The expenditures index was down 16% y/y in the first half of the year and is expected to decline 11% to 12% for the full year.


When netting the decline in shipments from the decline in expenditures, actual rates, or “inferred freight rates,” were likely 3.6% lower y/y during the month. Again, lower fuel prices accounted for the bulk of the decline, with the report noting that “rates have started to inch higher more broadly.”

The Truckload Linehaul Index, which excludes fuel and accessorial surcharges, increased 0.7% from September but was 2.2% lower y/y. The index has hovered in a tight range over the past five months, with August being the “cycle-low.”

The dataset includes changes to both spot and contract freight.

“Spot rates have started to increase, and even conversations about contract rates are starting to turn positive with bid activity picking up seasonally,” the report said. Similar remarks were shared by Knight-Swift Transportation (NYSE: KNX) when it reported third-quarter results last month.
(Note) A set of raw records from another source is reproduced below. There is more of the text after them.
Machine-learning estimates, not calculations

formula; method; remark; interfacial work of separation [J/m^2]
Ba2HfS4(001) (I4/mmm)/CaSO4(010) (Cmcm) junction; ML-r2SCAN+rVV10; -; 0.63
Im-3m W(100) on I-4 ZnIn2Se4(100); ML-r2SCAN+rVV10; this method failed a lab check: work of separation; 2.19
WC(10-10) (P-6m2)/MnIr(101) (P4/mmm) junction; ML-r2SCAN+rVV10; -; 4.42
CuAl(001) (C2/m)/Ni(111) (Fm-3m) junction; ML-r2SCAN+rVV10; -; 3.82
Ti(0001) on BN(110) (zinc blende structure); ML-r2SCAN+rVV10; this method failed its lab check; 3.65
SrSn(010) (Cmcm)/In(001) (I4/mmm) junction; ML-r2SCAN+rVV10; -; 0.92
TaB(010) (Cmcm)/PbTe(100) (Fm-3m) junction; ML-r2SCAN+rVV10; this method failed a lab check: work of separation; 2.45
TaB2(10-11) (P6/mmm)/KInTe2(110) (I4/mcm) junction; ML-r2SCAN+rVV10; this method failed a lab check: work of separation; 1.06
Pm-3m SrTl(111) on P6422 TaSi2(0001); ML-r2SCAN+rVV10; -; 1.92
P42/mnm IrO2(110) on P-3m1 Sc2C(01-11); ML-r2SCAN+rVV10; -; 5.62
YB2(11-20) (P6/mmm)/CuGaSe2(110) (I-42d) junction; ML-r2SCAN+rVV10; this method failed a lab check: work of separation; 2.05
CuAl2(101) (I4/mcm)/KMgF3(100) (Pm-3m) junction; ML-r2SCAN+rVV10; this method failed a lab check: work of separation; 0.48
Pm-3m ZrRh3(110) on C2/c Ba2ZnO3(001); ML-r2SCAN+rVV10; this method failed a lab check: work of separation; 1.71
Sr2Ru3O10(100) (C2/m)/ZnSnF6(01-12) (R-3) junction; ML-r2SCAN+rVV10; this method failed a lab check: work of separation; 0.5
CaF2(110) (Fm-3m)/SrTiN2(001) (P4/nmm) junction; ML-r2SCAN+rVV10; -; 0.65
Cu3Sn(001) (Pmmn)/Ti3SiC2(0001) (P63/mmc) junction; ML-r2SCAN+rVV10; -; 3.52
NbGe2(10-10) (P6222)/FeP2(010) (Pnnm) junction; ML-r2SCAN+rVV10; this method failed a lab check: work of separation; 2.67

Chart: (SONAR: NTIL.USA). The National Truckload Index (linehaul only – NTIL) is based on an average of booked spot dry van loads from 250,000 lanes. The NTIL is a seven-day moving average of linehaul spot rates excluding fuel. To learn more about SONAR, click here.

The report said the truckload market is “pretty balanced,” highlighting that private fleet growth has slowed. It also pointed to a 5.9% y/y reduction in fleet size among public carriers during the recent quarter.

“Even private fleets may be realizing how much cost they’re leaving on the table,” the report said, pointing to at least a $1-per-mile cost differential in for-hire contract rates versus private fleet costs. It said that’s more than double the average.

Chart: (SONAR: OTRI.USA). A proxy for truck capacity, the Outbound Tender Reject Index, shows the number of loads being rejected by carriers.

“After a long downturn in freight rates, the difference between the 5.9% contraction in capacity and the 2.8% drop in shipments may help explain why TL rates have started to rise, if only by a little,” the report concluded.

Data used in the indexes is derived from freight bills paid by Cass (NASDAQ: CASS), a provider of payment management solutions. Cass processes $38 billion in freight payables annually on behalf of customers.